* _WHAT NEEDS TO BE DONE_
Output only the lines below from the one containing "moment of Mn" to the one containing "with independent particles", exactly as written, both ends kept.
§
{"formula": "monoclinic NiO4W", "xc": "HSE06+D3", "remark": "D3 may have made this false; the highest of several in any direction", "LO phonon at Γ [cm⁻¹]": 934}
{"formula": "half-Heusler ZrCoSb", "sg": "F-43m", "xc": "PBE+D3", "isotropic shear modulus [GPa]": 85.8, "isotropic Young's modulus [GPa]": 216, "isotropic Poisson's ratio": 0.257, "elastic constant C11 [GPa]": 292, "elastic constant C12 [GPa]": 75.6, "elastic constant C13 [GPa]": 75.6, "measured": "Young's modulus = 207 GPa (half-Heusler, polycrystal, PEM)"}
{"formula": "hexagonal CuDyGe", "sg": "P6_3mc", "xc": "PBEsol", "lattice constant a [Å]": 4.209, "lattice constant c [Å]": 7.086, "measured": "a = 4.231, c = 7.179 Å (polycrystal, 300 K, powder XRD)"}
{"formula": "Ba2GdNbO6", "sg": "I4/m", "xc": "RPBE", "spin moment of Gd [μB]": 6.79}
{"formula": "cubic I6Rb2Te", "sg": "Fm-3m", "xc": "PBEsol", "lattice constant a [Å]": 11.518}
{"formula": "cubic spinel CdCr2O4", "xc": "PBE0", "remark": "without LO-TO splitting", "highest zone-center phonon [cm⁻¹]": 706, "measured": "highest zone-centre phonon = 647 cm⁻¹ (cubic spinel, single crystal, 290 K, Raman scattering)"}
{"formula": "ilmenite-type CoO3Ti", "xc": "HSEsol", "remark": "the highest of several in any direction", "LO phonon at Γ [cm⁻¹]": 784}
{"formula": "cubic Cd2O7Re2", "sg": "Fd-3m", "xc": "revTPSS", "volume [Å³ per atom]": 12.2, "measured": "volume = 12.13 Å³/atom (diffraction)"}
{"formula": "spinel CdIn2S4", "xc": "RPBE", "volume [Å³ per atom]": 24.7, "measured": "volume = 22.48 Å³/atom (diffraction)"}
{"formula": "cotunnite-type CaH2", "sg": "Pnma", "xc": "HSE06", "volume [Å³ per atom]": 11.8, "measured": "volume = 11.98 Å³/atom (diffraction)"}
{"formula": "orthorhombic MgSe4SnSr", "sg": "Fdd2", "xc": "vdW-DF2", "formation energy [eV per atom]": -1.16}
{"formula": "WAl4", "sg": "Cm", "xc": "r2SCAN, corrected for spin-orbit coupling", "formation energy [eV per atom]": -0.14}
{"formula": "monoclinic Ba2O7Si2Zn", "sg": "C2/c", "xc": "r2SCAN+D3", "remark": "of the electrons alone, at long wavelengths", "refractive index": 1.73, "birefringence": 0.0237}
{"formula": "cubic GaSb", "xc": "vdW-DF-cx", "longitudinal speed of sound [km/s]": 4.04, "transverse speed of sound [km/s]": 2.33, "Debye temperature [K]": 249, "measured": "longitudinal speed of sound = 4.3 km/s, transverse speed of sound = 2.52 km/s, Debye temperature = 266 K"}
{"formula": "tetragonal ADA (AsH6NO4)", "xc": "HSEsol", "volume [Å³ per atom]": 9.3, "measured": "volume = 9.53 Å³/atom (diffraction)"}
{"formula": "orthorhombic O21Pb4Se6V2", "sg": "Fdd2", "xc": "r2SCAN+rVV10, corrected for spin-orbit coupling", "computed least direct gap [eV]": 2.46}
{"formula": "diamond (C)", "xc": "vdW-DF-cx", "isotropic shear modulus [GPa]": 519, "isotropic Young's modulus [GPa]": 1118, "isotropic Poisson's ratio": 0.0766, "elastic constant C11 [GPa]": 1053, "elastic constant C12 [GPa]": 134, "elastic constant C13 [GPa]": 134, "measured": "shear modulus = 535.7 GPa (diamond), Young's modulus = 1000 GPa (diamond, 298 K), Poisson's ratio = 0.07 (diamond, CVD), C11 = 1076 GPa (diamond, single crystal, 293 K, ultrasonic), C12 = 124 GPa (cubic, single crystal)"}
{"formula": "Zn2PN3", "sg": "Cmc21", "xc": "rVV10", "computed least direct gap [eV]": 3.05}
{"formula": "triclinic AgBiP2S6", "sg": "P-1", "case": "geometry optimized at the r²SCAN+rVV10 level", "xc": "G0W0@HSE06", "computed least direct gap [eV]": 2.47, "measured": "band gap = 1.7 eV (powder, 295 K, diffuse reflectance)"}
{"formula": "hexagonal HoMnO3", "sg": "P6_3cm", "xc": "optB88-vdW", "remark": "4f moments left out", "spin moment of Mn [μB]": 3.05, "measured": "ordered moment = 3.1 μB (for Mn, roughly, at 2 K, by neutron diffraction, on a powder)"}
{"formula": "tetragonal ClLaO", "xc": "LDA", "computed band gap [eV]": 3.80}
{"formula": "CdI2-type MgI2", "sg": "P-3m1", "xc": "HSE06, corrected for spin-orbit coupling", "computed least direct gap [eV]": 4.43}
{"formula": "chromite (Cr2FeO4)", "xc": "revPBE", "magnetic moment [μB per atom]": 0.29, "measured": "saturation moment per atom = 0.12 μB (spinel, 4.2 K, at 10 kOe)"}
{"formula": "cubic ordered Ba0.5Sr0.5TiO3", "sg": "Fm-3m", "case": "geometry: r2SCAN", "xc": "HLE17", "computed band gap [eV]": 1.98, "measured": "Ba0.5Sr0.5TiO3 (alloy, Pm-3m): optical gap = 3.96 eV (film)"}
{"formula": "baryte (BaO4S)", "xc": "PET-MAD (a learned potential that was trained on r2SCAN), at its own relaxed structure and not DFT's", "formation energy [eV per atom]": -2.47, "measured": "formation enthalpy = -1473.2 kJ/mol (298 K)"}
{"formula": "rock salt OV", "xc": "PBE", "formation energy [eV per atom]": -1.66, "measured": "formation enthalpy = -431 kJ/mol, or -2.23 eV/atom (NaCl type)"}
{"formula": "PbB4O7", "sg": "Pmn21", "xc": "r2SCAN+D3", "volume [Å³ per atom]": 8.5, "measured": "volume = 8.58 Å³/atom (293 K, diffraction)"}
{"formula": "rhombohedral LiNbO3", "sg": "R3c", "xc": "LDA", "formation energy [eV per atom]": -2.88, "measured": "formation enthalpy = -1338 kJ/mol"}
{"formula": "tetragonal KN3", "case": "geometry: r2SCAN", "xc": "r2SCAN with independent particles and G0W0's gap", "electronic permittivity": 2.63, "measured": "electronic permittivity = 2.3"}
{"formula": "rock salt CsF", "sg": "Fm-3m", "xc": "RPBE", "remark": "of the electrons alone, at long wavelengths", "refractive index": 1.47, "birefringence": 0.000, "measured": "refractive index = 1.48 (at 390 nm)"}
{"formula": "lorandite (AsS2Tl)", "case": "geometry optimized at the r²SCAN+rVV10 level", "xc": "B3LYP", "remark": "it relaxed far from the starting structure", "computed band gap [eV]": 2.66, "measured": "band gap = 1.8 eV (lorandite)"}
{"formula": "PdGa", "sg": "P213", "xc": "OFR2", "volume [Å³ per atom]": 14.6, "measured": "volume = 14.68 Å³/atom (295 K, diffraction)"}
§
* _THE ANSWER_
{"formula": "hexagonal HoMnO3", "sg": "P6_3cm", "xc": "optB88-vdW", "remark": "4f moments left out", "spin moment of Mn [μB]": 3.05, "measured": "ordered moment = 3.1 μB (for Mn, roughly, at 2 K, by neutron diffraction, on a powder)"}
{"formula": "tetragonal ClLaO", "xc": "LDA", "computed band gap [eV]": 3.80}
{"formula": "CdI2-type MgI2", "sg": "P-3m1", "xc": "HSE06, corrected for spin-orbit coupling", "computed least direct gap [eV]": 4.43}
{"formula": "chromite (Cr2FeO4)", "xc": "revPBE", "magnetic moment [μB per atom]": 0.29, "measured": "saturation moment per atom = 0.12 μB (spinel, 4.2 K, at 10 kOe)"}
{"formula": "cubic ordered Ba0.5Sr0.5TiO3", "sg": "Fm-3m", "case": "geometry: r2SCAN", "xc": "HLE17", "computed band gap [eV]": 1.98, "measured": "Ba0.5Sr0.5TiO3 (alloy, Pm-3m): optical gap = 3.96 eV (film)"}
{"formula": "baryte (BaO4S)", "xc": "PET-MAD (a learned potential that was trained on r2SCAN), at its own relaxed structure and not DFT's", "formation energy [eV per atom]": -2.47, "measured": "formation enthalpy = -1473.2 kJ/mol (298 K)"}
{"formula": "rock salt OV", "xc": "PBE", "formation energy [eV per atom]": -1.66, "measured": "formation enthalpy = -431 kJ/mol, or -2.23 eV/atom (NaCl type)"}
{"formula": "PbB4O7", "sg": "Pmn21", "xc": "r2SCAN+D3", "volume [Å³ per atom]": 8.5, "measured": "volume = 8.58 Å³/atom (293 K, diffraction)"}
{"formula": "rhombohedral LiNbO3", "sg": "R3c", "xc": "LDA", "formation energy [eV per atom]": -2.88, "measured": "formation enthalpy = -1338 kJ/mol"}
{"formula": "tetragonal KN3", "case": "geometry: r2SCAN", "xc": "r2SCAN with independent particles and G0W0's gap", "electronic permittivity": 2.63, "measured": "electronic permittivity = 2.3"}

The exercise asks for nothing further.